## [INSTRUCTIONS FOR THE TASK]
Nothing but the data below, returned exactly, should appear in the answer.

## [RECORDED DATA]
• • • •

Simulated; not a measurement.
{"formula": "CsRbSiSeS2", "space_group": "C2/m", "property": "effective masses", "method": {"name": "r²SCAN+rVV10 without spin–orbit coupling or phonons, as the bare bands' conductivity masses, averaged over each edge's carriers at 300 K", "program": "The DFT code and BoltzTraP2 26.3.1", "known_error": "We have no test on bands as narrow as its holes', whose masses depend strongly on the functional, and whose real carriers often hop as small polarons, while in our tests the electrons' masses of 12 semiconductors were 8% off HSE06's."}, "notes": ["A carrier's mass is the harmonic mean over directions.", "The distance to the next band is the least at one k-point, among the states within 0.1 eV of the edge.", "Coordinates of k are in the reciprocal axes of the conventional cell.", "The remaining notes are on the crystal's structure and ground state.", "The gap in r²SCAN+rVV10 is typically 20 to 30% too narrow, by our tests."], "values": {"electron_mass_mₑ": 1.2, "electron_masses_by_direction_mₑ": {"at 15° from [101]": 0.73, "along b": 1.1, "at 7° from [10−1]": 3.6}, "electron_density_of_states_mass_mₑ": 1.4, "effective_density_of_conduction_states_at_300_K_per_cm3": 4.2e+19, "conduction_bottom_at": "zone-boundary point k = (1, 0, −0.5)", "distance_to_the_next_conduction_band_eV": 0.57, "hole_mass_mₑ": 3.5, "hole_masses_by_direction_mₑ": {"at 3° from the normal to the ab plane": 2.9, "along b": 3.0, "at 3° from a": 5.8}, "hole_density_of_states_mass_mₑ": 3.3, "effective_density_of_valence_states_at_300_K_per_cm3": 1.5e+20, "valence_top_at": "zone-boundary point k = (1, 0, 0)", "distance_to_the_next_valence_band_eV": 0.01}, "structure": {"cell": {"a": 13.646, "b": 7.028, "c": 9.939, "beta": 126.74}, "sites": [["Cs", "4i", 0.2111, 0, 0.8257], ["Rb", "4i", 0.425, 0, 0.6424], ["Si", "4i", 0.116, 0, 0.1774], ["Se", "4i", 0.1119, 0, 0.3971], ["S", "4g", 0, 0.23, 0], ["S", "4i", 0.2884, 0, 0.2322]], "relaxed_in": "r²SCAN+rVV10", "starting_structure": "a calculated one from the Open Quantum Materials Database"}, "ground_state": {"method": "r²SCAN+rVV10", "program": "dft", "energy_above_hull_meV_per_atom": 0, "magnetic_order": "none"}, "run_times": {"this_property": ["r²SCAN+rVV10 single point with band energies, 5 runs (12 atoms, 30 k-points): from 9 s (bands at 46 k-points) to 25 s (bands at 265 k-points) on 16 vCPUs, summing to 74 s.", "BoltzTraP2, band interpolation and Boltzmann transport (12 atoms, 6 bands, 564 irreducible k-points): 4 s on 4 vCPUs (Intel Xeon).", "Together these used 20 vCPU-minutes."]}}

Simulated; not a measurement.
{"formula": "Y6BiSe4", "space_group": "Cmcm", "property": "electric field gradients and quadrupole couplings", "method": {"name": "r²SCAN+rVV10", "program": "dft", "known_error": "In our tests on 74 crystals, 83 quadrupole couplings of various elements lay typically 10% from the measured ones, and within 25% four times in five, though small ones can be far off."}, "notes": ["The gradients are for atoms at rest. Vzz is the tensor's principal value of largest size. A coupling is the size of eQVzz/h, for the isotope's tabulated quadrupole moment Q (Stone, IAEA, INDC(NDS)-0833, 2021, and for Bi arXiv:2503.19488). A site's number counts its element's sites in the structure's order. The gradients are calculated with harder PAW data than usual, which can change the gradients at elements other than Bi by about a tenth.", "Spin–orbit coupling is left out, which can move the gradients at and beside Bi. In our tests it moved some heavy elements' by next to nothing, and Bi's in Bi₂Se₃ by over half."], "caution": "Some of these results are doubtful; see the notes after them.", "values": {"sites": {"Y1": {"Vzz_1e21_V_per_m2": -2.73, "asymmetry": 0.06}, "Y2": {"Vzz_1e21_V_per_m2": 3.17, "asymmetry": 0.36}, "Y3": {"Vzz_1e21_V_per_m2": 2.5, "asymmetry": 0.08}, "Y4": {"Vzz_1e21_V_per_m2": -1.43, "asymmetry": 0.19}, "Bi": {"Vzz_1e21_V_per_m2": -30.2, "asymmetry": 0.76, "Vzz_axis": "along a", "isotope": "209Bi", "quadrupole_coupling_size_MHz": 308, "highest_NQR_line_MHz": 48.8}, "Se1": {"Vzz_1e21_V_per_m2": -2.83, "asymmetry": 0.18}, "Se2": {"Vzz_1e21_V_per_m2": 1.16, "asymmetry": 0.86}}}, "structure": {"cell": {"a": 4.088, "b": 13.253, "c": 20.723}, "sites": [["Y", "4a", 0, 0, 0], ["Y", "4c", 0, 0.1531, 0.25], ["Y", "8f", 0, 0.2681, 0.5951], ["Y", "8f", 0, 0.451, 0.1621], ["Bi", "4c", 0, 0.829, 0.25], ["Se", "8f", 0, 0.0877, 0.1226], ["Se", "8f", 0, 0.358, 0.0363]], "relaxed_in": "r²SCAN+rVV10", "starting_structure": "a calculated one from the Alexandria database"}, "ground_state": {"method": "r²SCAN+rVV10", "program": "dft", "energy_above_hull_meV_per_atom": 4, "magnetic_order": "none"}, "notes_on_the_results": {"notes": ["By Löwdin's projections, Bi's p orbital along the axis of Vzz holds 1.31 electrons, and the two across it 1.27 each on average. These counts move charge from anions to cations, so they compare only between sites with like neighbours, and to about 0.03 electron. In our tests an imbalance of under 0.2 electron followed the gradient poorly.", "At Y1, Y2, Y3, Y4, Se1 and Se2, a coarser mesh of k-points may change the gradient by up to a quarter, or by 0.04 × 10²¹ V/m² where it is small.", "Where the asymmetry is near 1, Vzz's sign and axis say little."]}, "run_times": {"this_property": ["r²SCAN+rVV10 single point with electric field gradients, 2 runs (22 atoms, 800 eV cutoff): 2.0 min (160 k-points) and 3.5 min (441 k-points) on 16 vCPUs (Intel Xeon).", "r²SCAN+rVV10 single point (22 atoms, 160 k-points): 75 s on 16 vCPUs (Intel Xeon).", "Together these used 1.8 vCPU-hours."]}}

• • • •

## [RESULT FOR THIS TASK]
Simulated; not a measurement.
{"formula": "CsRbSiSeS2", "space_group": "C2/m", "property": "effective masses", "method": {"name": "r²SCAN+rVV10 without spin–orbit coupling or phonons, as the bare bands' conductivity masses, averaged over each edge's carriers at 300 K", "program": "The DFT code and BoltzTraP2 26.3.1", "known_error": "We have no test on bands as narrow as its holes', whose masses depend strongly on the functional, and whose real carriers often hop as small polarons, while in our tests the electrons' masses of 12 semiconductors were 8% off HSE06's."}, "notes": ["A carrier's mass is the harmonic mean over directions.", "The distance to the next band is the least at one k-point, among the states within 0.1 eV of the edge.", "Coordinates of k are in the reciprocal axes of the conventional cell.", "The remaining notes are on the crystal's structure and ground state.", "The gap in r²SCAN+rVV10 is typically 20 to 30% too narrow, by our tests."], "values": {"electron_mass_mₑ": 1.2, "electron_masses_by_direction_mₑ": {"at 15° from [101]": 0.73, "along b": 1.1, "at 7° from [10−1]": 3.6}, "electron_density_of_states_mass_mₑ": 1.4, "effective_density_of_conduction_states_at_300_K_per_cm3": 4.2e+19, "conduction_bottom_at": "zone-boundary point k = (1, 0, −0.5)", "distance_to_the_next_conduction_band_eV": 0.57, "hole_mass_mₑ": 3.5, "hole_masses_by_direction_mₑ": {"at 3° from the normal to the ab plane": 2.9, "along b": 3.0, "at 3° from a": 5.8}, "hole_density_of_states_mass_mₑ": 3.3, "effective_density_of_valence_states_at_300_K_per_cm3": 1.5e+20, "valence_top_at": "zone-boundary point k = (1, 0, 0)", "distance_to_the_next_valence_band_eV": 0.01}, "structure": {"cell": {"a": 13.646, "b": 7.028, "c": 9.939, "beta": 126.74}, "sites": [["Cs", "4i", 0.2111, 0, 0.8257], ["Rb", "4i", 0.425, 0, 0.6424], ["Si", "4i", 0.116, 0, 0.1774], ["Se", "4i", 0.1119, 0, 0.3971], ["S", "4g", 0, 0.23, 0], ["S", "4i", 0.2884, 0, 0.2322]], "relaxed_in": "r²SCAN+rVV10", "starting_structure": "a calculated one from the Open Quantum Materials Database"}, "ground_state": {"method": "r²SCAN+rVV10", "program": "dft", "energy_above_hull_meV_per_atom": 0, "magnetic_order": "none"}, "run_times": {"this_property": ["r²SCAN+rVV10 single point with band energies, 5 runs (12 atoms, 30 k-points): from 9 s (bands at 46 k-points) to 25 s (bands at 265 k-points) on 16 vCPUs, summing to 74 s.", "BoltzTraP2, band interpolation and Boltzmann transport (12 atoms, 6 bands, 564 irreducible k-points): 4 s on 4 vCPUs (Intel Xeon).", "Together these used 20 vCPU-minutes."]}}

Simulated; not a measurement.
{"formula": "Y6BiSe4", "space_group": "Cmcm", "property": "electric field gradients and quadrupole couplings", "method": {"name": "r²SCAN+rVV10", "program": "dft", "known_error": "In our tests on 74 crystals, 83 quadrupole couplings of various elements lay typically 10% from the measured ones, and within 25% four times in five, though small ones can be far off."}, "notes": ["The gradients are for atoms at rest. Vzz is the tensor's principal value of largest size. A coupling is the size of eQVzz/h, for the isotope's tabulated quadrupole moment Q (Stone, IAEA, INDC(NDS)-0833, 2021, and for Bi arXiv:2503.19488). A site's number counts its element's sites in the structure's order. The gradients are calculated with harder PAW data than usual, which can change the gradients at elements other than Bi by about a tenth.", "Spin–orbit coupling is left out, which can move the gradients at and beside Bi. In our tests it moved some heavy elements' by next to nothing, and Bi's in Bi₂Se₃ by over half."], "caution": "Some of these results are doubtful; see the notes after them.", "values": {"sites": {"Y1": {"Vzz_1e21_V_per_m2": -2.73, "asymmetry": 0.06}, "Y2": {"Vzz_1e21_V_per_m2": 3.17, "asymmetry": 0.36}, "Y3": {"Vzz_1e21_V_per_m2": 2.5, "asymmetry": 0.08}, "Y4": {"Vzz_1e21_V_per_m2": -1.43, "asymmetry": 0.19}, "Bi": {"Vzz_1e21_V_per_m2": -30.2, "asymmetry": 0.76, "Vzz_axis": "along a", "isotope": "209Bi", "quadrupole_coupling_size_MHz": 308, "highest_NQR_line_MHz": 48.8}, "Se1": {"Vzz_1e21_V_per_m2": -2.83, "asymmetry": 0.18}, "Se2": {"Vzz_1e21_V_per_m2": 1.16, "asymmetry": 0.86}}}, "structure": {"cell": {"a": 4.088, "b": 13.253, "c": 20.723}, "sites": [["Y", "4a", 0, 0, 0], ["Y", "4c", 0, 0.1531, 0.25], ["Y", "8f", 0, 0.2681, 0.5951], ["Y", "8f", 0, 0.451, 0.1621], ["Bi", "4c", 0, 0.829, 0.25], ["Se", "8f", 0, 0.0877, 0.1226], ["Se", "8f", 0, 0.358, 0.0363]], "relaxed_in": "r²SCAN+rVV10", "starting_structure": "a calculated one from the Alexandria database"}, "ground_state": {"method": "r²SCAN+rVV10", "program": "dft", "energy_above_hull_meV_per_atom": 4, "magnetic_order": "none"}, "notes_on_the_results": {"notes": ["By Löwdin's projections, Bi's p orbital along the axis of Vzz holds 1.31 electrons, and the two across it 1.27 each on average. These counts move charge from anions to cations, so they compare only between sites with like neighbours, and to about 0.03 electron. In our tests an imbalance of under 0.2 electron followed the gradient poorly.", "At Y1, Y2, Y3, Y4, Se1 and Se2, a coarser mesh of k-points may change the gradient by up to a quarter, or by 0.04 × 10²¹ V/m² where it is small.", "Where the asymmetry is near 1, Vzz's sign and axis say little."]}, "run_times": {"this_property": ["r²SCAN+rVV10 single point with electric field gradients, 2 runs (22 atoms, 800 eV cutoff): 2.0 min (160 k-points) and 3.5 min (441 k-points) on 16 vCPUs (Intel Xeon).", "r²SCAN+rVV10 single point (22 atoms, 160 k-points): 75 s on 16 vCPUs (Intel Xeon).", "Together these used 1.8 vCPU-hours."]}}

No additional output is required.